Alister Jack: Scottish Government expected me to roll over on gender reforms
Alister Jack has said the Scottish Government expected him to "roll over" on the Gender Recognition Reform Act.
The Secretary for State for Scotland has also said the House of Lords should review Scottish Government law-making.
Giving evidence to peers, Jack was asked why Whitehall did not step in to stop ex-Scottish Government minister Lorna Slater, who was in charge of the shelved Deposit Return Scheme (DRS), from "wasting hundreds of millions of pounds".
And, on the use of the Section 35 veto power against gender reforms passed by the Scottish Parliament, he said: "Believe me, I did the right thing."
Jack was giving evidence to the Lords' Constitution Committee in a session spanning more than two hours.
The panel invited the Scottish Conservative MP to give evidence to its inquiry on the Union alongside Welsh Secretary David TC Davies and Lord Caine, the Parliamentary Under-Secretary of State at the Northern Ireland Office.
He said of the Scottish Government approach to law-making: "They either get their legislation over the line or they have a fight, they don't mind which."
Jack said devolution is "broadly working as intended" and "friction" between the UK and Scottish Governments is "not evidence of devolution failing".
The gender recognition reforms are one of several pieces of Holyrood legislation to have been found to impinge on UK-wide laws.
The DRS is another and the scheme's suspension caused agency Circularity Scotland to collapse, also leading to legal action against the Scottish Government by Biffa.

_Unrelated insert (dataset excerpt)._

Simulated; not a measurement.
{"formula": "Ca3Ag11", "space_group": "Immm", "property": "electric field gradients and quadrupole couplings", "method": {"name": "r²SCAN", "program": "dft", "known_error": "In our tests on 74 crystals, 83 quadrupole couplings of various elements lay typically 10% from the measured ones, and within 25% four times in five, though small ones can be far off."}, "notes": ["The gradients are for atoms at rest. Vzz is the tensor's principal value of largest size. A coupling is the size of eQVzz/h, for the isotope's tabulated quadrupole moment Q (Stone, IAEA, INDC(NDS)-0833, 2021). A site's number counts its element's sites in the structure's order."], "caution": "Some of these results are doubtful; see the notes after them.", "values": {"sites": {"Ca1": {"Vzz_1e21_V_per_m2": 1.2, "asymmetry": 0.0, "Vzz_axis": "along a", "isotope": "43Ca", "quadrupole_coupling_size_MHz": 1.19, "highest_NQR_line_MHz": 0.254}, "Ca2": {"Vzz_1e21_V_per_m2": -0.33, "asymmetry": 0.76, "Vzz_axis": "along a", "isotope": "43Ca", "quadrupole_coupling_size_MHz": 0.321, "highest_NQR_line_MHz": 0.065}, "Ag1": {"Vzz_1e21_V_per_m2": -5.75, "asymmetry": 0.54}, "Ag2": {"Vzz_1e21_V_per_m2": -4.47, "asymmetry": 0.75}, "Ag3": {"Vzz_1e21_V_per_m2": 6.63, "asymmetry": 0.06}, "Ag4": {"Vzz_1e21_V_per_m2": -3.87, "asymmetry": 0.27}}}, "structure": {"cell": {"a": 4.614, "b": 9.81, "c": 13.199}, "sites": [["Ca", "2a", 0, 0, 0], ["Ca", "4i", 0, 0, 0.3022], ["Ag", "2d", 0.5, 0, 0.5], ["Ag", "4h", 0, 0.188, 0.5], ["Ag", "8l", 0, 0.2763, 0.1243], ["Ag", "8l", 0, 0.3611, 0.3282]], "relaxed_in": "r²SCAN", "starting_structure": "a calculated one from the Open Quantum Materials Database"}, "ground_state": {"method": "r²SCAN", "program": "dft", "energy_above_hull_meV_per_atom": 40, "magnetic_order": "none"}, "notes_on_the_results": {"notes": ["At Ca1, a coarser mesh of k-points changes the gradient by 5%.", "At Ca2, a coarser mesh of k-points changes the gradient by 11%.", "At Ag1, Ag2, Ag3 and Ag4, a coarser mesh of k-points may change the gradient by up to a quarter, or by 0.04 × 10²¹ V/m² where it is small."]}, "run_times": {"this_property": ["r²SCAN single point with electric field gradients, 2 runs (14 atoms): 17 s (288 k-points) and 19 s (675 k-points) on 16 vCPUs."]}}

When asked by Labour peer George Foulkes why UK authorities did not act earlier to stop the progress of the DRS, Jack said he had been clear "at an early stage" that the DRS plan would have required the granting of an exemption under the UK-wide Internal Market Act.
He told the panel: "They knew from a long distance out but they just thought if they kept going I would back down.
"They never believed I would do a Section 35 on the gender recognition [reforms]."
He went on: "It's this idea that they would sail on and I would roll over and not stand my ground and that was their misjudgement."
Jack said he believes there will be a return to a "Unionist regime in Holyrood" at the next Scottish Parliament election. Referring to the SNP's time in government, he said: "Devolution is not a bad thing. Where it's failed is bad governance.
"In the last 17 years, we've got poorer health service, we've got failing education standards, we've got diabolical ferry service to the islands, we've got higher drug deaths."
On how to strengthen devolution, he said: "Better review of legislation in Scotland could be one of the things we could improve upon in some sort of grand committee in this House.
"Helping to scrutinise and improve legislation would be a very good thing because I'm not alone in saying the committee structure in scrutinising legislation in Scotland has clearly been one of the failings."